9 Apr 2010 --- In the first quarter 2010, Givaudan recorded sales of CHF 1,066.4 million, a strong increase of 10.6% in local currencies and 9.2% in Swiss francs. Both divisions, Fragrances and Flavours, contributed to this strong result.
Sales in the developing markets continued to show an excellent momentum. As seen in the second half of 2009, the sales momentum in the mature markets continued to improve during the first quarter of 2010.
The good performance in 2009 and the strong start into 2010 demonstrate Givaudan’s increased competitiveness fully at work to further expand its industry leadership.
As we enter into the last year of the Quest integration, the company is confident to achieve the announced savings target of CHF 200 million by the end of the year and therefore to reach its pre-acquisition EBITDA margin level of 22.7%.
In an improved economic environment, Givaudan continues to focus on its growth initiatives to increase its share in developing countries and in key market segments.
The Flavour Division reported sales of CHF 570.7 million, representing a growth of 7.6% in local currencies and 6.1% in Swiss francs.

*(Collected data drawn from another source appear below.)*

DFT results

r2SCAN+rVV10 run on a-Al₂O₃ with a surface OH coverage of 7.2 per nm², HfI4 adsorbed, supercell area of 1.11 nm² (remark: includes a surface proton's move; one patch of a glass that a learned potential made; the slab has a lower form) finished: shift in the slab cell's dipole moment caused by adsorption (positive end towards vacuum counted as positive) = -0.98 e Å, ΔE_ZPE of adsorption = 0.04 eV, harmonic-limit adsorption entropy at 250 °C, 1 bar = -212 J/(mol K)
r2SCAN+rVV10 run on TiN(111) with a full monolayer of O at the next-layer N lattice sites and 1/3 ML H bonded to O, TiCl4 adsorbed, supercell area of 0.93 nm² finished: shift in the slab cell's dipole moment caused by adsorption (positive end towards vacuum counted as positive) = -1.09 e Å, adsorption-induced work function change = 2.11 eV, ΔE_ZPE of adsorption = -0.02 eV, harmonic-limit adsorption entropy at 250 °C, 1 bar = -186 J/(mol K)
r2SCAN+rVV10 run on amorphous Si3N4 with 4.3 NH2 and 4.3 NH per nm², (cyclopentadienyl)tris(dimethylamido)zirconium adsorbed, 1.16 nm² cell (remark: one patch of a glass that a learned potential made; the slab has a lower form) finished: shift in the slab cell's dipole moment caused by adsorption (positive end towards vacuum counted as positive) = 0.01 e Å, ΔE_ZPE of adsorption = 0.05 eV, harmonic-limit adsorption entropy at 250 °C, 1 bar = -213 J/(mol K)
r2SCAN+rVV10 run on bare W(110), bis(2,4-dimethylpentadienyl)ruthenium adsorbed, 1.13 nm² cell (remark: crowded by its periodic images; the adsorbed molecule has a nearly broken bond) finished: shift in the slab cell's dipole moment caused by adsorption (positive end towards vacuum counted as positive) = 1.11 e Å, adsorption-induced work function change = -1.79 eV, ΔE_ZPE of adsorption = -0.41 eV, harmonic-limit adsorption entropy at 250 °C, 1 bar = -214 J/(mol K)
r2SCAN+rVV10 run on methylated amorphous SiO2 (a model of SiOCH), with 2.8 Si-CH3 and 1.4 OH per nm², (ethylcyclopentadienyl)(pyrrolyl)ruthenium adsorbed, 1.45 nm² cell (remark: one patch of a glass that a learned potential made; the slab may have a lower form) finished: shift in the slab cell's dipole moment caused by adsorption (positive end towards vacuum counted as positive) = 0.27 e Å, ΔE_ZPE of adsorption = 0.04 eV, harmonic-limit adsorption entropy at 250 °C, 1 bar = -200 J/(mol K)
r2SCAN+rVV10 run on bare Cu(100) slab, (dimethylamino)trimethylsilane adsorbed, supercell area of 1.01 nm² finished: shift in the slab cell's dipole moment caused by adsorption (positive end towards vacuum counted as positive) = 0.68 e Å, adsorption-induced work function change = -1.23 eV, ΔE_ZPE of adsorption = -0.01 eV, harmonic-limit adsorption entropy at 250 °C, 1 bar = -188 J/(mol K)
r2SCAN+rVV10 run on AlN(0001) surface terminated by NH₂ on three quarters of the top Al and by NH₃ on the remaining quarter, trimethoxy(propyl)silane adsorbed, supercell area of 1.00 nm² (remark: the polar slab has an unscreened field) finished: shift in the slab cell's dipole moment caused by adsorption (positive end towards vacuum counted as positive) = 0.09 e Å, ΔE_ZPE of adsorption = 0.02 eV, harmonic-limit adsorption entropy at 250 °C, 1 bar = -195 J/(mol K)
r2SCAN+rVV10 run on a-HfO₂ with a surface OH coverage of 6.7 per nm², isopropanol adsorbed, supercell area of 1.19 nm² (remark: one patch of a glass that a learned potential made) finished: shift in the slab cell's dipole moment caused by adsorption (positive end towards vacuum counted as positive) = 0.10 e Å, ΔE_ZPE of adsorption = 0.05 eV, harmonic-limit adsorption entropy at 250 °C, 1 bar = -173 J/(mol K)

The good sales performance was driven by a multitude of new wins in Sweet Goods, Beverages and Dairy, reflecting the continued commitment of customers on innovation and Givaudan’s superior ability to create winning flavours.
Sales in Asia Pacific achieved a growth of 13.7%. The developing markets of China, India and Indonesia recorded double digit increases due to successful new wins. Sales in mature markets increased at a mid single digit growth rate, mainly driven by new wins in Japan.
Segment growth in the region was well balanced across Sweet Goods, Dairy and Beverages, driven by new wins and a good growth of existing products.
Sales in Europe, Africa and the Middle East grew at 7.5% despite the continued challenging economic environment in Western Europe. The developing markets of Africa, Middle East, Russia and Poland delivered high double digit growth rates whilst the mature markets of Western Europe grew in the single digit range.
Innovative flavour solutions and an increased market penetration continued to fuel growth in Beverages and Snacks. Positive growth in the Sweet Goods and Dairy segments was offset by weak sales in Savoury.
Sales in North America remained flat as a result of the continued weak economic environment. Nevertheless, renewed emphasis by our customers on launching innovative products helped increase the project pipeline resulting in new wins and an improved sales growth towards the end of the quarter.
Segment wise, sales of Sweet Goods and Beverages performed well. Their growth was offset by declines in Dairy, Savoury and Snacks.
Sales in Latin America again delivered a double digit growth of 19.1% continuing the trend of last year. Growth was realised across all markets with the exception of Mexico where sales slightly declined. The good growth momentum of existing products as well as new wins were at the source of this development.
Sweet Goods and Beverages posted double digit sales growth driven by new wins. Dairy and Savoury showed a good performance.